On the surface, 'conda install' seems simple. You run it, wait a few seconds, and the package you asked for is ready to use. However, a lot of work happens behind the scenes to enable the quick package installation that has become an essential part of the Anaconda experience.

New versions and security fixes are created by the open source community everyday, and we need to update our packages to these latest versions in order for our customers to use them with confidence.

Anaconda builds thousands of open source packages written in many different programming languages (Python, C, Fortran, etc.) using different build systems (cmake, bazel, etc.) and each package needs to be built on each of the seven platforms we support:

  • 4 Linux builds (x86_64, aarch64, ppc64le, s390x)
  • 2 macOS builds (x86_64 and arm64)
  • 1 Windows builds (x86_64)

One of Anaconda’s goals is to be able to bootstrap new platforms easily. Most CI/CD tooling has agents that would require significant work to get running on a new platform. Luckily, Prefect is implemented in pure Python which means that as soon as we can run any of our software on it, we can also do automated builds.

Beyond that, there is a great diversity of tasks that builds must complete successfully.

  • Builds of the same package on multiple different platforms.
  • Managing a set of heterogeneous (i.e. cloud + on prem) build workers.
  • GPU packages need to be tested on different computers that are setup differently, and need to be provisioned dynamically due to their expense.
  • Large groups of packages need to be built and tested together

Unlike traditional CI/CD tools, Prefect just runs Python code and keeps track of the inputs and outputs. This allows us to build arbitrarily complex pipelines which are hard to configure with other tools.

Other Prefect features which are proving very useful:

  • Prefect is open source and we can modify the agent to suit our needs if necessary.
  • Prefect has a rich API which can be used to query for build information.

The solution: creating a scalable package build pipeline

To meet our build requirements' unique challenges, we built an event-driven build pipeline powered by a combination of excellent tools.

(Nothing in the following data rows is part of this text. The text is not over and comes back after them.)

Simulation summary

| Crystal | Theory | Result |
|---|---|---|
| film of tetragonal Ni2B(110) on monoclinic HfO2(11-1) | r2SCAN+rVV10 | shortest distance across the interface 1.87 Å; interface dipole Δ 0.461 eV |
| film of rutile-type RuO2(100) on trirutile-type MgTa2O6(100) | r2SCAN+rVV10 | shortest distance across the interface 1.90 Å; interface dipole Δ -0.806 eV |
| film of tetragonal CuAlSe2(110) on cubic PbTiO3(110) | r2SCAN+rVV10 | shortest distance across the interface 1.75 Å; interface dipole Δ 1.43 eV |
| film of monoclinic TaSb2(20-1) on hexagonal AlN(11-20) | r2SCAN+rVV10 | shortest distance across the interface 2.19 Å; interface dipole Δ 0.906 eV |
| film of hexagonal Zn(0001) on cubic C(111) | r2SCAN+rVV10 | shortest distance across the interface 2.11 Å |
| film of cubic TbHg(100) on hexagonal InN(11-20), coincidence cell 2 | r2SCAN+rVV10 | shortest distance across the interface 2.22 Å; interface dipole Δ -1.14 eV |
| film of cubic TiW(100) [bcc (100)] on tetragonal Ba3SiO5(001) | r2SCAN+rVV10 | shortest distance across the interface 1.96 Å; interface dipole Δ 3.74 eV |
| film of tetragonal Hf3Ge2(100) on cubic BeS(110) | r2SCAN+rVV10 | shortest distance across the interface 2.32 Å; interface dipole Δ -0.979 eV |
| film of tetragonal TiSb2(110) on B3 BeTe(110) | r2SCAN+rVV10 | shortest distance across the interface 2.36 Å; interface dipole Δ 0.209 eV |
| film of monoclinic CuAl(11-2) on cubic CaO(100) | r2SCAN+rVV10 | shortest distance across the interface 1.84 Å; interface dipole Δ 2.44 eV |
| film of face-centered cubic Pd(111) on chalcopyrite CuAlTe2(110) | r2SCAN+rVV10 | shortest distance across the interface 2.34 Å; interface dipole Δ 0.762 eV |
| film of cubic ZrN(100) on cubic NaF(100) | r2SCAN+rVV10 | shortest distance across the interface 2.37 Å; interface dipole Δ 2.10 eV |
| film of TaN(10-10) (P-62m) on rhombohedral InF3(0001) | r2SCAN+rVV10 | shortest distance across the interface 2.04 Å; interface dipole Δ -0.417 eV |
| film of orthorhombic SrSnO3(010) on cubic C(100) | r2SCAN+rVV10 | shortest distance across the interface 1.23 Å |
| Fm-3m Au(100) on Pm-3m CsPbBr3(100) | r2SCAN+rVV10 | shortest distance across the interface 2.82 Å; interface dipole Δ 0.486 eV |
| film of tetragonal TiAlN2(001) [rock salt (100)] on cubic KMgF3(100), coincidence cell 2 | r2SCAN+rVV10 | shortest distance across the interface 2.12 Å; interface dipole Δ 1.43 eV |
| film of CsCl-type VTc(100) on cubic ZnGa2O4(100), coincidence cell 2 | r2SCAN+rVV10 | shortest distance across the interface 1.86 Å; interface dipole Δ -1.70 eV |
| film of Fe2P-type Pd2Si(10-10) on orthorhombic Si2CN4(100) | r2SCAN+rVV10 | shortest distance across the interface 1.76 Å |
| R-3m Ti5Al2C3(0001) on P63mc AlN(10-10), fit 4 | r2SCAN+rVV10 | shortest distance across the interface 2.10 Å; interface dipole Δ 1.30 eV |
| film of orthorhombic ScGe2(021) on cubic ZnS(110), coincidence cell 2 | r2SCAN+rVV10 | shortest distance across the interface 2.31 Å; interface dipole Δ 0.248 eV |
| film of orthorhombic perovskite NaMgF3(101) on orthorhombic SrBi2Ta2O9(100), coincidence cell 2 | r2SCAN+rVV10 | shortest distance across the interface 2.00 Å |
| film of tetragonal Ta2Ni(101) on hexagonal AlN(10-10) | r2SCAN+rVV10 | shortest distance across the interface 2.00 Å; interface dipole Δ 0.862 eV |
| film of cubic RuAl(111) on wurtzite-stannite Cu2HgSiS4(010) | r2SCAN+rVV10 | shortest distance across the interface 2.22 Å; interface dipole Δ -0.0325 eV |
| film of tetragonal FePt(001) on cubic CaS(100) | r2SCAN+rVV10 | shortest distance across the interface 2.83 Å; interface dipole Δ 1.89 eV |
| film of α-Th(100) on cubic SrO(100) | r2SCAN+rVV10 | shortest distance across the interface 2.58 Å; interface dipole Δ 3.11 eV |
| film of TiSi2(010) (Cmcm) on orthorhombic AlGaN2(010) [wurtzite (10-10)] | r2SCAN+rVV10 | shortest distance across the interface 1.84 Å; interface dipole Δ 1.48 eV |
| film of bct In(001) on cubic NaBr(100) | r2SCAN+rVV10 | shortest distance across the interface 3.36 Å; interface dipole Δ 0.344 eV |
| P63/mmc MnAs(10-10) on F-43m GaP(110) | r2SCAN+rVV10 | shortest distance across the interface 2.44 Å; interface dipole Δ 0.0947 eV |
| Fm-3m ErAs(100) on Fm-3m NaBr(100) | r2SCAN+rVV10 | shortest distance across the interface 2.91 Å; interface dipole Δ 1.21 eV |
| film of cubic LaB6(111) on trigonal La2O3(0001), coincidence cell 2 | r2SCAN+rVV10 | shortest distance across the interface 1.55 Å; interface dipole Δ 0.962 eV |
| film of α-Al(111) on cubic ZnS(111)A, coincidence cell 2 | r2SCAN+rVV10 | shortest distance across the interface 2.28 Å; interface dipole Δ -0.794 eV |
| P63/mmc Pm(0001) on P63mc AlN(10-10) | r2SCAN+rVV10 | shortest distance across the interface 2.51 Å; interface dipole Δ -0.215 eV |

At a high level, our build pipeline is comprised of the following steps:

  • A GitHub pull request to one of our recipe repositories triggers a webhook call to AWS to start a build.
  • Our AWS API Gateway runs a Lambda function to validate the event and ensure we want to start the build process.
  • If the event is valid, the Lambda function creates a flow run in Prefect Cloud. To help automate the build process, we built a CLI tool that interacts with the Prefect API and creates new flows as needed.
  • The main Prefect flow interprets the data provided by the event and starts build subflows for each of the required platform/architecture combinations in the build matrix.
  • Prefect agents running on ephemeral EC2 instances (using AMIs) and static machines (ppc64le, s390x) serve as build agents that begin running the build subflows as soon as they get triggered.
  • Each build runs either in ephemeral Containers (all the linux builds) or bare metal on macOS and Windows
  • As each build flow runs, it provides status updates, collects live logs, and ultimately provides a red/green status back to the GitHub pull request it builds, indicating whether each build flow was successful.
  • A Lambda-based bot queries the Prefect Cloud Queue for stuck builds and pushes updates to Slack for the team to look at.
  • When builds are complete, Prefect Cloud provides a searchable interface that makes it easy to find and view the status of current and past build flows.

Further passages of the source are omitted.